We’re more than a little bit in love with it.

You’ve heard us sing the praises of the Instant Pot before, and we’re not going to stop anytime soon. It’s SO much more than a pressure cooker… it’s like three appliances in one or something. It saves a ton of time on so many recipes and (unlike a slow cooker) you can really cook everything in one pot, even when something needs searing or sauteeing. Take this soup, for instance. It’s an unbelievably cheesy and comforting potato soup and the cooking time with the Instant PotInstant Pot is only EIGHT MINUTES. You heard us.

All in all, this is a pretty simple soup. It gets its heartiness from potatoes, its creaminess from cream cheese, and its cheesiness from a healthy dose of sharp cheddar. There are a few extra adornments, but it’s pretty straightforward in what it’s trying to be: a hearty and comforting soup that’s full of delicious flavor. Believe us, it accomplishes its goals. And it certainly doesn’t hurt that it’s so quick and easy to make.

You start by getting out your Instant Pot and setting it to “sauté” mode…

Once it’s heated up, you melt some butter and sauté some shallot until it’s nice and soft. (You can of course use onion if you’d like; shallot just lends a little bit of a more mellow flavor.)

You add the broth, potatoes, Worcestershire sauce, and paprika and twist the lid closed on the Instant Pot. It will sing a little song at you to let you know it’s closed, and you check to make sure the vent is set to “sealed” before you set it to cook for 8 minutes on high pressure.

It will take a few minutes to come up to pressure and begin cooking, but the time goes by fast. When the cooking time is up, let it sit and release pressure naturally for just two minutes before switching the steam valve to “venting” for a quick release. Stir in all that cheddar and cream cheese and let it melt into ooey-gooey goodness.

To get everything nicely melted, it helps to chop your cream cheese into chunks and let it come to room temperature first. If you do have trouble getting everything melted, you can always set the pot to “sauté” again and bring it up to a simmer for a few minutes.

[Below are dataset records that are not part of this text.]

Relaxed surfaces of TaW (Fd-3m)

Miller indices refer to the conventional cell with roughly a = 6.5 Å. A slab's termination, or an adsorbate's site, needn't be the most stable one. Unless it was free, the lattice is the bulk crystal's, which may come from another functional.

A (110) slab (8 Ta and 8 W atoms), relaxed in RPBE:
16
Lattice="4.6047 0 0 0 6.512 0 0 0 21.807" pbc="T T F"
Ta 3.454 0.842 7.44
Ta 1.151 5.67 7.44
W 1.151 2.461 7.582
W 3.454 4.051 7.582
W 1.151 0.805 9.719
W 3.454 5.707 9.719
Ta 3.454 2.435 9.762
Ta 1.151 4.077 9.762
Ta 3.454 0.821 12.045
Ta 1.151 5.691 12.045
W 1.151 2.451 12.088
W 3.454 4.061 12.088
W 1.151 0.795 14.225
W 3.454 5.717 14.225
Ta 3.454 2.414 14.367
Ta 1.151 4.098 14.367

A (110) slab with H added as an adsorbate (1 H, 16 Ta and 16 W atoms), relaxed in RPBE with the first 16 atoms held:
33
Lattice="4.6047 6.512 0 -4.6047 6.512 0 0 0 21.807" pbc="T T F"
Ta -3.454 5.67 6.19
Ta 1.151 5.67 6.19
Ta -1.151 7.354 6.19
Ta 3.454 7.354 6.19
W 1.151 2.461 6.332
W -1.151 4.051 6.332
W 1.151 8.973 6.332
W -1.151 10.563 6.332
Ta -1.151 2.435 8.512
Ta 1.151 4.077 8.512
W -1.151 5.707 8.469
W 3.454 5.707 8.469
W -3.454 7.317 8.469
W 1.151 7.317 8.469
Ta -1.151 8.947 8.512
Ta 1.151 10.589 8.512
W 1.158 2.448 10.839
W -1.156 4.062 10.837
Ta -3.454 5.696 10.798
Ta 1.145 5.687 10.796
Ta -1.147 7.335 10.794
Ta 3.448 7.334 10.805
W 1.147 8.969 10.841
W -1.158 10.575 10.835
W -1.159 5.709 12.983
W 3.423 5.709 12.99
W -3.424 7.314 12.981
W 1.107 7.311 12.975
Ta -1.163 2.424 13.13
Ta 1.157 4.093 13.125
Ta -1.152 8.94 13.133
Ta 1.152 10.618 13.123
H -0.401 0.706 14.085

A (110) slab with H added as an adsorbate (1 H, 16 Ta and 16 W atoms), relaxed in RPBE with the first 16 atoms held:
33
Lattice="4.6047 6.512 0 -4.6047 6.512 0 0 0 21.807" pbc="T T F"
Ta -3.454 5.67 6.19
Ta 1.151 5.67 6.19
Ta -1.151 7.354 6.19
Ta 3.454 7.354 6.19
W 1.151 2.461 6.332
W -1.151 4.051 6.332
W 1.151 8.973 6.332
W -1.151 10.563 6.332
Ta -1.151 2.435 8.512
Ta 1.151 4.077 8.512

A little crispy bacon and bright green onion on top don’t hurt matters, but with or without, this soup is one we wouldn’t mind eating every day. It comforts you in the way that only a cheese and carb-laden concoction can and sometimes that’s just what you need.

Serves 4-6

15 minutes

Rated 4.5 out of 5
Rated by 24 reviewers
  • 8 cups potatoes, peeled and cubed
  • 4-6 cups chicken broth
  • 3 cups cheddar cheese, grated
  • 1 shallot, finely chopped
  • 1 package (8 oz) cream cheese, room temperature
  • 2 cloves garlic, minced
  • 2 tablespoons unsalted butter
  • 2 tablespoons Worcestershire sauce
  • 1 teaspoon paprika
  • kosher salt and freshly ground pepper
  • Bacon, to garnish (optional)
  • Green onion, to garnish (optional)
  1. Set the Instant Pot to “Sauté” and add butter to the pot. Once butter has melted, add onion and cook until soft and translucent, 3-5 minutes. Add garlic and cook 1 minute more.
  2. Add potatoes, Worcestershire sauce, and paprika to the pot. Add broth just to cover the potatoes, and stir to combine.
  3. Press “Cancel” to quite the “Sauté” mode and place the lid on the Instant Pot. Make sure the valve on top is set to “Sealing.” Press the “Manual” button and set the time to 8 minutes.
  4. When the timer goes off, let it sit for 2 minutes, and then turn the valve from “Sealing” to “Venting” to release the pressure. When pressure is released (it will stop steaming and you’ll hear a little pop when it’s done), remove the lid.
  5. Stir in the cream cheese and cheddar cheese until melted. (It helps to break the cream cheese up in to chunks first.) Season to taste with salt and pepper and serve with bacon and green onion on top, if desired. Enjoy!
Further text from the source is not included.